June 9th, 2015 4 Minute Read Testimony by Mark P. Mills

Testimony by Mark Mills on the How Energy Policy Should Reflect the New Realities of the 21st Century

Chairman Murkowski and members of the Committee, thank you for the opportunity to testify.

The time has come for a foundational re-imagining of U.S. energy policy to reflect the new realities of the 21st century.

It is unremarkable to note how many fundamental changes have taken place in the world over the past several decades. In June 1985, when President Reagan had just begun his second term, the Soviet Union was still extant, Apple had been a public company for only four years, the Internet was still nearly a decade in the future, and the word “cyberspace” had only just been invented in a science fiction novel the year before. The concepts and worries about cyber-security were not even in the lexicon of politics.

Meanwhile, it is remarkable to consider how little has changed in energy policy domains, despite the fact that underlying energy realities are also profoundly different today.

In 1985, on the occasion of passage of the Amendments to Energy Policy and Conservation Act of 1975, the U.S. was still deeply worried about oil import dependency, and still in the thrall of the idea of “peak oil” – the claim of an imminent end to the very availability of oil and natural gas. And in 1985, the U.S. was the world’s fastest growing major energy consumer, and world biggest oil importer. The facts have flipped.

Today America is the world’s fastest growing energy producer, and is well on the way to rendering talk of oil import dependency irrelevant. In fact the debate of the day is now over the opportunity for U.S. petroleum exports. On the demand side, we now live in world now where all significant growth in fuel use takes place elsewhere.

The other foundational shift over the past three decades with energy relevance has been the astonishing growth of the digital economy. The share of the U.S. GDP now associated with information – counting everything from data centers to digital movies, from coding software to making microprocessors – is today 300 percent bigger than the share of our GDP associated with transportation. And the former is growing far faster than the latter. This digital transformation is making society far more dependent on the cost, security, and reliability of the electric grid.

In general, we live in a world today that has 2 billion more people on earth, in a global economy that is $30 trillion bigger, and with a civilization consuming 30 million more barrels of oil a day compared with 1985. It is also a world where capital spending on information equipment that consumes electricity now rivals global capital spending by the entire oil and gas sector to produce fuel.

It would have made as much sense for the Congress of 1985 to have forged energy policy on the basis of the facts in play circa 1955, as it does today to stay mired in policies based on the world of 1985.

Permit me to briefly summarize four implications of 21st century energy realities

First is the opportunity for the United States to transform its role from oil and gas dependency to global influence. The technologies that underlie the shale revolution are new and have only just begun to unfold. Policies re-oriented around encouraging and facilitating more production, both on private and federal lands, could increase U.S. output well beyond the high levels that have already shocked the world. In particular, decades old restrictions on petroleum and gas exports no longer make sense and are counterproductive.

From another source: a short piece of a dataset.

temperature, which is a rough stand-in for a hot or concentrated bath, and its own entropy is counted in the energy. Bringing molecules together costs a gas's entropy here, so a barrier from the separate reactants probably grows too fast with temperature, by roughly 15 kJ/mol in 100 K, and these rates give no reliable activation energy."}, "known_errors": "These calculations missed their check against measurements, in every method. On 31 measured rates of molecules in water, ωB97M-V's barriers are 14 kJ/mol (18%) off on average, which is over a hundredfold in rate. It orders 50 of 53 clearly different pairs of molecules' rates rightly, but its differences are about as far off as the measured ones are large. Against 19 etch rates of Si, Ge and their compounds, each taken as one site's barrier, it's 29 kJ/mol (31%) off, and orders only 16 of 21 clear pairs rightly, so it doesn't predict selectivities. Its 22 activation energies are 30 kJ/mol (51%) too low on average. No molecule tested an oxidation, fluoride's attack on Si, or any bond of Si or Ge but Si–O, and nothing tested HfO₂, ZrO₂, a low-k film or any III–V compound but AlN. For metals, ωB97M-V's barriers are 16 kJ/mol (30%) too low on average for eight exchanges on dissolved Al and Ga. Against nine etch rates of metals' oxides they are 41 (51%) too low, and order only 9 of 14 clear pairs rightly. Water's own path also runs in such a bath, so a barrier above water's doesn't mean that this etchant slows the step. In our own tests, three new searches in place of the one, with a slightly earlier way of choosing the path, moved 102 barriers by 4 kJ/mol (6%) on average, 13 of them by over 10, and by at most 26. Converging and vibrating the structures again in a triple-zeta basis on every atom moved 21 smaller cases' barriers by 1.2 kJ/mol (1.4%) on average, and by at most 4. The forces leave out the grid's response. Adding it, on a finer grid, moved 34 structures' free energies by 0.3 kJ/mol on average (0.4% of a typical barrier), and by at most 3.", "separate_reactants": {"about": "The zero of every level is the cluster alone at 1 mol/L, and the etchant together with its waters at 1 mol/L, each in the continuum. The cluster's lowest form has OH(In) and OH(In)(In) in place of the named form's O(In)(In) and OH₂(In). Its metal has taken up no more water there, so the other levels include any that it then binds.", "cluster": {"centre": "In6", "centre's_charge": 1.7, "centre's_neighbours": [{"atoms": "In6–O5", "group": "OH(In), which leaves", "length_ang": 2.131, "bond_order": 0.41, "charge": -0.91, "hydrogen_bonds_accepted": 0}, {"atoms": "In6–O7", "group": "OH", "length_ang": 2.029, "bond_order": 0.66, "charge": -0.97, "hydrogen_bonds_accepted": 0, "angle_from_the_leaving_atom": 116}, {"atoms": "In6–O8", "group": "OH", "length_ang": 2.073, "bond_order": 0.52, "charge": -0.91, "hydrogen_bonds_accepted": 1, "angle_from_the_leaving_atom": 98}, {"atoms": "In6–F9", "group": "F", "length_ang": 2.057, "bond_order": 0.43, "charge": -0.69, "hydrogen_bonds_accepted": 1, "angle_from_the_leaving_atom": 95}], "highest_filled_eV": -10.816, "lowest_empty_eV": -0.201, "imaginary_modes_counted_as_real_per_cm": ["39i"]}, "etchant_with_its_waters": {"molecules": "H₃O⁺ + 3 H₂O", "highest_filled_eV": -12.24, "imaginary_modes_counted_as_real_per_cm": ["30i"]}}, "mechanism": "hydrolysis, in which the metal's uptake of water isn't counted as a step of its own", "lowest_path_found": [{"point": "the reactants' complex", "molecules": "In₂H₁₂O₈F⁺ + 2 H₂O", "free_energy_at_25_C_kJ_per_mol": {"ωB97M-V": -80.2, "PBE0-D3(BJ)": -71.1, "r²SCAN-D4": -84.4, "LC-ωPBE-D3(BJ)": -74.7, "ωB97M-V in C-PCM": -95.3}, "energy_without_thermal_terms_by_ωB97M-V_kJ_per_mol": -164.6, "centre": "In6", "centre's_charge": 1.66, "centre's_neighbours": [{"atoms": "In6–O5", "group": "OH(In), which leaves", "length_ang": 2.151, "bond_order": 0.38, "charge": -0.9, "hydrogen_bonds_accepted": 0}, {"atoms": "In6–O7", "group": "OH₂", "length_ang": 2.217, "bond_order": 0.33, "charge": -0.75, "hydrogen_bonds_accepted": 0, "angle_from_the_leaving_atom": 95}, {"atoms": "In6–O8", "group": "OH₂", "length_ang": 2.27, "bond_order": 0.27, "charge": -0.71, "hydrogen_bonds_accepted": 0, "angle_from_the_leaving_atom": 87}, {"atoms": "In6–F9", "group": "F", "length_ang": 2.044, "bond_order": 0.47, "charge": -0.71, "hydrogen_bonds_accepted": 0, "angle_from_the_leaving_atom": 172}, {"atoms": "In6–O10", "group": "OH₂", "length_ang": 2.229, "bond_order": 0.31, "charge": -0.74, "hydrogen_bonds_accepted": 0, "angle_from_the_leaving_atom": 84}, {"atoms": "In6–O11", "group": "OH₂", "length_ang": 2.221, "bond_order": 0.32, "charge": -0.74, "hydrogen_bonds_accepted": 0, "angle_from_the_leaving_atom": 88}]}, {"point": "saddle 1", "what": "Between the two ends of its descents, In6–O5 breaks.", "unstable_mode_per_cm": "113i", "that_mode_mostly_changes": ["O5–In6"], "free_energy_at_25_C_kJ_per_mol": {"ωB97M-V": -21.4, "PBE0-D3(BJ)": -23.0, "r²SCAN-D4": -33.0, "LC-ωPBE-D3(BJ)": -20.7, "ωB97M-V in C-PCM": -24.4}, "energy_without_thermal_terms_by_ωB97M-V_kJ_per_mol": -107.5, "centre": "In6", "centre's_charge": 1.7, "centre's_neighbours": [{"atoms": "In6–O5", "group": "OH(In), which leaves", "length_ang": 3.017, "bond_order": 0.07, "charge": -0.91, "hydrogen_bonds_accepted": 1}, {"atoms": "In6–O7", "group": "OH₂", "length_ang": 2.145, "bond_order": 0.39, "charge": -0.75, "hydrogen_bonds_accepted": 0, "angle_from_the_leaving_atom": 91}, {"atoms": "In6–O8", "group": "OH₂", "length_ang": 2.196, "bond_order": 0.33, "charge": -0.74, "hydrogen_bonds_accepted": 0, "angle_from_the_leaving_atom": 55}, {"atoms": "In6–F9", "group": "F", "length_ang": 2.02, "bond_order": 0.5, "charge": -0.69, "hydrogen_bonds_accepted": 0, "angle_from_the_leaving_atom": 160}, {"atoms": "In6–O10", "group": "OH₂", "length_ang": 2.179, "bond_order": 0.35, "charge": -0.74, "hydrogen_bonds_accepted": 0, "angle_from_the_leaving_atom": 82}, {"atoms": "In6–O11", "group": "OH₂", "length_ang": 2.184, "bond_order": 0.35, "charge": -0.73, "hydrogen_bonds_accepted": 0, "angle_from_the_leaving_atom": 81}]}, {"point": "the products' complex", "molecules": "InH₇O₄F⁺ + InH₅O₄ + 2 H₂O", "free_energy_at_25_C_kJ_per_mol": {"ωB97M-V": -40.0, "PBE0-D3(BJ)": -45.3, "r²SCAN-D4": -49.5, "LC-ωPBE-D3(BJ)": -42.3, "ωB97M-V in C-PCM": -39.3}, "energy_without_thermal_terms_by_ωB97M-V_kJ_per_mol": -122.9, "centre": "In6", "centre's_charge": 1.69, "centre's_neighbours": [{"atoms": "In6–O5", "group": "OH₂(In), which leaves", "length_ang": 3.836, "bond_order": 0, "charge": -0.76, "hydrogen_bonds_accepted": 0}, {"atoms": "In6–O7", "group": "OH₂", "length_ang": 2.15, "bond_order": 0.38, "charge": -0.76, "hydrogen_bonds_accepted": 0}, {"atoms": "In6–O8", "group": "OH", "length_ang": 2.072, "bond_order": 0.51, "charge": -0.89, "hydrogen_bonds_accepted": 1}, {"atoms": "In6–F9", "group": "F", "length_ang": 2.023, "bond_order": 0.5, "charge": -0.69, "hydrogen_bonds_accepted": 0}, {"atoms": "In6–O10", "group": "OH₂", "length_ang": 2.219, "bond_order": 0.32, "charge": -0.74, "hydrogen_bonds_accepted": 0}, {"atoms": "In6–O11", "group": "OH₂", "length_ang": 2.239, "bond_order": 0.31, "charge": -0.74, "hydrogen_bonds_accepted": 0}]}], "barrier": {"at_25_C_kJ_per_mol": {"ωB97M-V": 58.8, "PBE0-D3(BJ)": 48.1, "r²SCAN-D4": 51.4, "LC-ωPBE-D3(BJ)": 54.0, "ωB97M-V in C-PCM": 70.9}, "range_over_the_methods_kJ_per_mol": 22.8, "that_range_as_percent_of_ωB97M-V's_barrier": 39, "by_ωB97M-V_it_runs": "from the reactants' complex to saddle 1", "its_parts_by_ωB97M-V_kJ_per_mol": {"energy_in_a_vacuum": 80.4, "the_continuum": -23.3, "zero_point_energy": -2.9, "thermal_enthalpy": -4.7, "minus_T_times_entropy": 9.3}, "the_same_rise_by_the_structures'_B3LYP-D4_kJ_per_mol": 49.2}, "rates": [{"celsius": 25, "barrier_by_ωB97M-V_kJ_per_mol": 58.8, "log10_of_the_rate_per_second_with_1_mol_per_L_of_etchant": {"ωB97M-V": 2.5, "PBE0-D3(BJ)": 4.4, "r²SCAN-D4": 3.8, "LC-ωPBE-D3(BJ)": 3.3, "ωB97M-V in C-PCM": 0.4}}, {"celsius": 80, "barrier_by_ωB97M-V_kJ_per_mol": 60.4, "log10_of_the_rate_per_second_with_1_mol_per_L_of_etchant": {"ωB97M-V": 3.9, "PBE0-D3(BJ)": 5.5, "r²SCAN-D4": 5.0, "LC-ωPBE-D3(BJ)": 4.6, "ωB97M-V in C-PCM": 2.1}}, {"celsius": 160, "barrier_by_ωB97M-V_kJ_per_mol": 63.0, "log10_of_the_rate_per_second_with_1_mol_per_L_of_etchant": {"ωB97M-V": 5.4, "PBE0-D3(BJ)": 6.6, "r²SCAN-D4": 6.2, "LC-ωPBE-D3(BJ)": 5.9, "ωB97M-V in C-PCM": 3.9}}], "net_reaction": {"about": "That bond's reaction with the neutral reagent, between separate molecules in the continuum with no explicit water, each at 1 mol/L but for water, which is pure. Against eight measured equilibria, ωB97M-V's net reactions are 28 kJ/mol (109%) too favourable for the four in which HF replaces a borate's OH, and 6 (47%) off on average for the rest.", "smiles": "O + [OH][In]([OH])(<-[OH2])[O][In]([OH])(<-[OH2])[F] >> [OH][In]([OH])(<-[OH2])[F] + [OH][In]([OH])([OH])<-[OH2]", "free_energy_at_25_C_kJ_per_mol": {"ωB97M-V": 34.6, "PBE0-D3(BJ)": 38.3, "r²SCAN-D4": 40.4, "LC-ωPBE-D3(BJ)": 35.9, "CCSD(T)": 33.3, "ωB97M-V in C-PCM": 38.4}, "energy_without_thermal_terms_by_ωB97M-V_kJ_per_mol": 71.9}, "starts_in_the_search": 11587, "series": ["M(OH)F(H₂O)–OM(OH)₂(H₂O), in which what changes is the element M", "In(OH)F(H₂O)–OIn(OH)₂(H₂O) with each etchant"], "structures_ang": {"the separate cluster": ["O 1.362 -1.189 -1.980", "In 1.583 -0.942 0.025", "O 3.038 -1.439 1.338", "O -0.219 -1.883 0.859", "O 0.842 1.060 0.247", "In -1.129 1.409 -0.484", "O -1.725 3.348 -0.509", "O -2.070 -0.163 0.486", "F -0.717 0.744 -2.386", "H 0.657 -0.564 -2.248", "H 3.899 -1.431 0.889", "H -0.157 -2.095 1.805", "H -1.025 -1.245 0.742", "H -2.484 3.456 0.086", "H -2.840 -0.479 -0.012", "H 0.984 1.413 1.141"], "the reactants' complex": ["O -1.939 -0.677 1.016", "In -1.918 0.893 -0.354", "O -3.335 2.353 -0.351", "O -1.404 0.176 -2.242", "O 0.073 1.463 0.182", "In 1.645 0.012 -0.048", "O 0.312 -1.751 0.126", "O 3.062 1.778 -0.215", "F 3.284 -1.162 -0.379", "O 1.200 0.243 -2.220", "O 1.872 0.006 2.162", "O -0.516 -0.139 3.220", "O -0.696 -2.429 -2.268", "H -2.777 -1.164 1.055", "H -3.736 2.410 0.531", "H -1.899 0.603 -2.957", "H -0.556 -1.473 0.549", "H 0.032 -2.100 -0.767", "H 3.895 1.675 0.277", "H 2.676 2.616 0.094", "H 0.098 1.863 1.066", "H 0.192 0.248 -2.346", "H 1.540 -0.489 -2.760", "H 2.397 -0.741 2.494", "H 0.967 -0.051 2.617", "H -1.124 -0.312 2.448", "H -0.805 0.708 3.594", "H -1.444 -3.038 -2.176", "H -1.096 -1.524 -2.347"], "saddle 1": ["O -1.693 -0.448 1.137", "In -1.811 0.833 -0.521", "O -3.568 1.807 -0.897", "O -1.270 -0.323 -2.179", "O -0.077 1.913 -0.067", "In 1.936 -0.333 -0.113", "O 0.430 -1.750 0.459", "O 2.374 1.754 -0.637", "F 3.706 -1.294 -0.275", "O 1.263 -0.498 -2.179", "O 2.059 0.170 2.009", "O -0.247 0.701 3.042", "O -0.775 -2.914 -1.600", "H -2.496 -0.965 1.300", "H -3.816 2.340 -0.125", "H -1.707 -0.042 -2.998", "H -0.410 -1.288 0.814", "H 0.079 -2.288 -0.314", "H 2.943 2.210 0.007", "H 1.414 2.070 -0.470", "H -0.104 2.157 0.872", "H 0.238 -0.384 -2.264", "H 1.672 0.164 -2.760", "H 1.159 0.386 2.444", "H 2.640 0.929 2.187", "H -0.382 0.277 3.903", "H -0.885 0.258 2.414", "H -1.122 -2.031 -1.892", "H -1.550 -3.411 -1.295"], "the products' complex": ["O -1.524 -0.274 1.200", "In -1.951 0.852 -0.488", "O -3.781 1.689 -0.804", "O -1.198 -0.123 -2.158", "O -0.519 2.435 -0.110", "In 1.999 -0.457 0.015", "O 0.380 -1.823 0.390", "O 1.835 1.606 0.112", "F 3.734 -1.414 -0.391", "O 1.368 -0.393 -2.111", "O 2.355 -0.495 2.225", "O 0.137 0.550 3.154", "O -0.909 -2.769 -1.727", "H -2.318 -0.702 1.557", "H -4.128 2.036 0.033", "H -1.582 0.219 -2.980", "H -0.400 -1.295 0.776", "H 0.000 -2.262 -0.429", "H 2.202 1.941 0.945", "H 0.476 2.103 -0.020", "H -0.529 3.133 -0.784", "H 0.364 -0.226 -2.191", "H 1.809 0.314 -2.610", "H 2.467 -1.389 2.589", "H 1.532 -0.104 2.666", "H -0.521 0.317 2.444", "H 0.187 1.518 3.154", "H -0.370 -3.146 -2.439", "H -1.115 -1.842 -2.017"]}, "run_times": ["search by a learned potential (OrbMol-v2) plus a model of solvation (29 atoms): 583 s on 32 vCPUs (Intel Xeon).", "convergence of saddles, with the descents to their ends, by B3LYP-D4 in C-PCM water, in PySCF (29 atoms): 773 s on 16 vCPUs (AMD EPYC).", "relaxation of the lowest candidates by B3LYP-D4 in C-PCM water, in PySCF, 2 runs (29 atoms): 602 to 755 s each on 16 vCPUs (AMD EPYC, Intel Xeon).", "vibrations by B3LYP-D4 in C-PCM water, in PySCF, 3 runs (29 atoms): 814 to 1,223 s each on 32 vCPUs (AMD EPYC, Intel Xeon).", "search by a learned potential (OrbMol-v2) plus a model of solvation, 2 runs (13 to 16 atoms): 188 to 310 s each on 16 vCPUs (AMD EPYC).", "relaxation of the lowest candidates by B3LYP-D4 in C-PCM water, in PySCF (16 atoms): 191 s on 8 vCPUs (AMD EPYC).", "vibrations by B3LYP-D4 in C-PCM water, in PySCF (16 atoms): 314 s on 16 vCPUs (AMD EPYC).", "relaxation of the lowest candidates by B3LYP-D4 in C-PCM water, in PySCF, 5 runs (3 to 13 atoms): 17 to 154 s each on 4 vCPUs (AMD EPYC, Intel Xeon).", "vibrations by B3LYP-D4 in C-PCM water, in PySCF, 4 runs (3 to 13 atoms): 7 to 196 s each on 4 vCPUs (AMD EPYC, Intel Xeon).", "search by a learned potential (OrbMol-v2) plus a model of solvation, 3 runs (3 to 10 atoms): 10 to 211 s each on 4 vCPUs (AMD EPYC).", "def2-TZVPD single points in PySCF, in four functionals in SMD water, and in ωB97M-V also in C-PCM and a vacuum, 3 runs (29 atoms): 802 to 1,325 s each on 8 vCPUs (AMD EPYC, Intel Xeon).", "def2-TZVPD single points in PySCF, in four functionals in SMD water, and in ωB97M-V also in C-PCM and a vacuum, 5 runs (3 to 16 atoms): 18 to 284 s each on 4 vCPUs (AMD EPYC)."]}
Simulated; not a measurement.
{"material": "amorphous As₂₄Te₇₆", "family": "selector and phase-change alloys", "design": {"base": "Te", "second": "As", "second_percent": 24, "third": null, "third_percent": 0, "fourth": null, "fourth_percent": 0}, "nominal_atomic_percent": {"As": 24.0, "Te": 76.0}, "method": "One cell of this glass, which learned potentials quenched from the melt and DFT then relaxed. One cell's values scatter about the glass's. The melts were cooled under a load, which was chosen to bring six trial glasses near their measured densities. So fast a quench leaves more disorder than a real glass has, and the composition may really crystallise or unmix. VASP then calculated the cells in r²SCAN+rVV10 at one k-point, without spin. A cell counts as relaxed if no force is over 0.15 eV/Å. A learned potential proposes how the ions follow a strain or a field, and directions in which it slides are pinned. That can leave one cell's modulus a fifth too high. The moduli are Voigt's averages, an upper bound. Neighbours are counted within 0.4 Å of the sum of their covalent radii but not across four-membered rings, and their means are over the atoms. The mean bond length averages each kind of bond's median. The formation energy is from the elements' crystals and molecules, whose runs had their own cutoff and k-meshes, with no correction. The electrons' responses are plain r²SCAN's. The spectrum is of independent electrons on a finer mesh, with the empty bands raised by HSE06's shift. Tauc's line is fitted where α is 100,000 to 400,000 per cm. The index is at 1550 nm, from that spectrum alone. The index leaves out the defects' absorption, below the Tauc gap or under 0.25 eV in r²SCAN. A nearly gapless cell's index can be a fifth from the others'.", "check_against_measurements": {"summary": "Against measurements on chalcogenide films and glasses, this method's mean error, and its root-mean-square error in a change, were: density 3% low and 4% (32 cases, and 1 with no value); Young's modulus 14% low and 20% (32 cases); index 7% high and 11% (18 cases); dielectric constant κ 4% high and 24% (8 cases, and 2 with no value); Tauc gap 22% low and 29% (27 cases). Over amorphous materials of all sorts, they were 1% high and 2% for 50 bond lengths, and 1% high and 13% for 53 coordination numbers. Between like materials the Tauc gap did no better than predicting no change. There were too few cases to judge dielectric constant κ. No formation energy or thermal conductivity was compared.", "properties": {"density": {"bar": "met", "least_change_taken_as_resolved": "10%"}, "Young's modulus": {"bar": "missed, with an error in a change of 20%, against a bar of 13% and 44% for predicting no change", "least_change_taken_as_resolved": "22%"}, "refractive index": {"bar": "missed, with an error in a change of 11%, against a bar of 3.5% and 22% for predicting no change", "least_change_taken_as_resolved": "13%"}, "mean bond length": {"bar": "missed, with an error in a change of 2.7% among films, against a bar of 2% and 22% for predicting no change", "least_change_taken_as_resolved": "4%"}, "mean coordination number": {"bar": "missed, with an error in a change of 13% (15% among films), against a bar of 10% and 69% for predicting no change", "least_change_taken_as_resolved": "17%"}}, "failed": {"Tauc gap, between like materials": "an error in a change of 29%, against a bar of 9% and 24% for predicting no change"}}, "atoms_in_the_cell": {"As": 24, "Te": 76}, "density_g_per_cm3": 5.587, "youngs_modulus_gpa": 18.426, "mean_coordination": 2.38, "mean_bond_length_angstrom": 2.741, "formation_energy_ev_per_atom": 0.129, "refractive_index": 4.751, "tauc_gap_ev": 0.529, "bulk_modulus_gpa": 15.907, "shear_modulus_gpa": 7.049, "hse06_gap_between_levels_at_gamma_ev": 0.501, "failures": ["It gave no response to a field. Its gap in r²SCAN is under 0.25 eV, which is too narrow for a finite field."], "structure_from_the_learned_potential": {"cubic_cell_side_angstrom": 14.869, "positions_angstrom": {"As": [[2.299, 1.878, 8.175], [13.505, 7.91, 9.605], [3.372, 1.7, 5.949], [10.605, 4.307, 5.143], [11.525, 8.473, 10.991], [14.813, 7.257, 7.136], [14.837, 0.673, 3.629], [3.751, 4.413, 11.609], [9.744, 2.002, 5.547], [6.208, 8.866, 11.773], [9.961, 7.787, 2.867], [4.925, 9.244, 5.682], [12.864, 3.754, 4.281], [5.388, 7.451, 9.901], [3.789, 7.236, 6.758], [14.616, 4.746, 7.642], [1.577, 3.283, 11.311], [12.907, 1.405, 5.019], [11.555, 10.805, 9.938], [2.935, 10.672, 6.098], [4.747, 4.113, 9.374], [8.004, 11.266, 6.864], [2.191, 4.424, 7.642], [5.046, 13.98, 13.389]], "Te": [[11.157, 2.175, 8.5], [11.114, 13.21, 3.114], [14.422, 13.358, 7.483], [1.48, 11.023, 3.945], [14.063, 8.084, 3.018], [2.879, 7.05, 1.84], [0.931, 11.911, 13.589], [2.019, 13.633, 8.892], [1.95, 9.826, 9.094], [14.608, 6.754, 13.784], [6.258, 5.271, 1.64], [2.318, 14.387, 4.892], [7.617, 5.812, 6.103], [4.12, 10.391, 12.273], [5.835, 7.38, 13.898], [0.488, 14.352, 11.177], [8.547, 9.218, 1.203], [2.245, 1.127, 12.71], [6.228, 13.779, 3.906], [12.043, 10.396, 3.297], [0.449, 2.507, 1.822], [1.949, 3.771, 5.095], [6.157, 2.175, 3.7], [11.499, 13.759, 9.019], [9.456, 7.921, 9.49], [10.172, 4.202, 0.192], [5.034, 5.518, 5.177], [3.5, 11.326, 2.0], [0.452, 4.003, 13.627], [12.943, 1.447, 11.488], [8.817, 6.11, 13.171], [13.212, 6.143, 1.319], [2.943, 6.746, 10.71], [2.993, 7.42, 13.889], [8.467, 2.436, 9.3], [8.755, 13.766, 9.791], [12.401, 11.951, 12.173], [12.282, 10.748, 0.452], [0.078, 9.898, 0.481], [7.622, 13.862, 7.218], [13.254, 0.257, 14.087], [6.705, 2.845, 14.581], [7.619, 13.783, 1.487], [8.905, 10.727, 10.134], [12.394, 7.411, 6.099], [6.956, 5.297, 10.226], [1.942, 13.665, 0.642], [12.077, 2.548, 2.058], [9.789, 12.623, 12.966], [4.769, 1.504, 9.308], [7.013, 0.644, 12.663], [5.861, 10.294, 8.099], [10.547, 0.075, 14.445], [11.639, 10.42, 6.423], [8.852, 5.301, 2.53], [10.55, 2.71, 12.382], [4.788, 8.809, 2.767], [7.334, 11.188, 4.308], [5.062, 12.731, 11.063], [11.322, 13.306, 6.136], [4.218, 12.95, 6.522], [3.218, 1.685, 2.088], [3.937, 3.217, 14.653], [14.152, 1.583, 7.361], [10.964, 5.348, 11.408], [1.693, 7.296, 5.122], [7.357, 2.515, 6.64], [0.218, 9.254, 11.23], [14.449, 10.376, 7.464], [11.207, 4.928, 7.608], [10.306, 8.488, 14.084], [8.816, 1.787, 3.031], [8.801, 8.231, 5.204], [6.153, 11.983, 14.821], [13.82, 13.572, 2.173], [14.031, 5.325, 10.186]]}}, "structure_relaxed_by_dft": {"cubic_cell_side_angstrom": 15.061, "positions_angstrom": {"As": [[2.542, 1.52, 8.523], [13.629, 8.191, 9.839], [3.451, 1.76, 6.191], [10.527, 4.445, 5.274], [11.653, 8.654, 11.253], [14.929, 7.748, 7.121], [0.036, 0.957, 3.569], [3.749, 4.439, 11.589], [9.877, 2.055, 5.636], [6.211, 8.942, 11.873], [10.029, 7.599, 2.727], [4.771, 9.49, 6.027], [12.69, 3.878, 4.068], [5.255, 7.658, 9.923], [3.509, 7.529, 7.05], [14.819, 5.19, 7.885], [1.538, 3.278, 11.313], [12.958, 1.479, 4.748], [11.672, 11.049, 10.147], [2.897, 11.092, 6.384], [4.697, 4.144, 9.317], [8.135, 11.163, 7.209], [2.072, 4.635, 7.973], [5.275, 13.992, 13.832]], "Te": [[11.608, 2.095, 8.512], [11.598, 13.344, 3.219], [14.207, 13.671, 6.995], [1.403, 11.299, 4.241], [14.293, 8.092, 2.786], [3.063, 6.686, 1.726], [1.164, 12.225, 13.871], [2.244, 13.948, 8.808], [1.746, 10.399, 9.255], [14.733, 6.62, 13.917], [6.187, 5.488, 1.872], [2.428, 14.765, 4.87], [7.454, 6.53, 7.062], [4.187, 10.542, 12.429], [5.796, 7.361, 13.914], [0.551, 14.444, 11.009], [8.526, 9.029, 1.175], [2.207, 1.059, 12.644], [6.332, 13.368, 3.647], [12.377, 10.579, 3.123], [0.53, 2.965, 1.933], [1.951, 3.867, 5.499], [6.143, 1.086, 4.129], [11.681, 13.922, 9.11], [9.694, 8.096, 9.638], [10.277, 4.198, 0.176], [5.11, 5.677, 5.958], [3.407, 11.094, 2.315], [0.623, 3.942, 13.746], [13.237, 1.597, 11.46], [8.926, 6.165, 13.305], [13.335, 6.062, 1.21], [2.898, 6.814, 10.827], [2.955, 7.491, 14.131], [8.93, 2.549, 9.604], [8.961, 13.983, 9.916], [12.596, 12.148, 12.349], [12.51, 10.889, 0.303], [0.165, 10.075, 0.28], [7.957, 13.85, 7.252], [13.662, 0.469, 14.052], [6.64, 2.828, 14.938], [8.175, 13.296, 1.486], [9.012, 10.902, 10.336], [12.552, 7.478, 5.957], [6.893, 5.499, 10.083], [2.084, 14.01, 0.758], [11.681, 2.396, 2.129], [10.048, 13.095, 13.056], [5.037, 1.542, 9.465], [7.115, 0.64, 13.117], [5.751, 10.632, 8.266], [10.964, 0.271, 14.515], [11.72, 10.103, 6.35], [8.844, 5.158, 2.545], [10.876, 2.855, 12.423], [4.589, 8.673, 3.003], [7.925, 10.949, 4.565], [5.092, 12.964, 11.415], [11.458, 13.48, 6.167], [4.431, 13.273, 6.336], [3.201, 2.104, 2.043], [3.883, 3.275, 14.606], [14.269, 1.571, 7.069], [10.94, 5.566, 11.414], [1.601, 7.535, 5.15], [7.641, 2.189, 7.073], [0.148, 9.558, 11.423], [14.328, 10.642, 7.626], [11.572, 4.879, 7.645], [10.379, 8.624, 14.266], [8.74, 1.691, 3.252], [8.894, 8.187, 5.055], [6.464, 11.858, 14.94], [14.424, 13.941, 2.073], [14.231, 5.648, 10.395]]}}, "run_times": ["melt and quench on a learned NEP in LAMMPS, and an anneal on PET-MAD-S 1.6, 6 runs (100 atoms): 1,026 to 1,107 s each on 4 vCPUs (AMD EPYC).", "r²SCAN+rVV10 relaxation in VASP, 6 runs (100 atoms): 1,043 to 3,271 s each on 16 vCPUs (AMD EPYC, Intel Xeon).", "r²SCAN response to a field in VASP (100 atoms): 10,950 s on 16 vCPUs (AMD EPYC).", "r²SCAN+rVV10 force constants in VASP (100 atoms): 1,281 s on 16 vCPUs (Intel Xeon).", "r²SCAN+rVV10 elastic constants in VASP, 6 runs (100 atoms): 1,040 to 2,381 s each on 16 vCPUs (AMD EPYC, Intel Xeon).", "HSE06 levels in VASP, 4 runs (100 atoms): 263 to 398 s each on 16 vCPUs (AMD EPYC, Intel Xeon).", "r²SCAN optical spectrum in VASP, 4 runs (100 atoms): 562 to 887 s each on 16 vCPUs (AMD EPYC).", "r²SCAN response to a field in VASP, with no result, 3 runs: 68 to 173 s each on 16 vCPUs (AMD EPYC, Intel Xeon)."]}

Second, the resilience and reliability of the electric grid is of paramount importance. Consider: the U.S. economy uses nearly 50% more electricity than in 1985, while non-electric energy use, excluding for transportation, has not risen 10%. Our economy is far more electrified and electric dependent. Third, the increasing integration of information – the Internet not just of things, but every thing and in particular of the energy infrastructure itself – drives the vital importance of cyber-security. Infrastructure cyber-security is now socially critical, even if it is a less contentious issue compared to the popular debate over personal information security.

Finally, there is the reality of rising global energy use as the world’s economies expand, and billions of the poor finally enter middle class. Hundreds of billions of dollars have been devoted to finding alternative forms of energy to help meet staggering future levels of demand, but 85% of world energy still comes from hydrocarbons. The world needs foundational new technologies that can only emerge from basic research and new science. Here the federal role is vital, both in the direct funding of foundational university research, and also in properly deploying the great repository of scientific talent in America’s national laboratories to pursue core science rather than industrial projects, the latter best left to industry.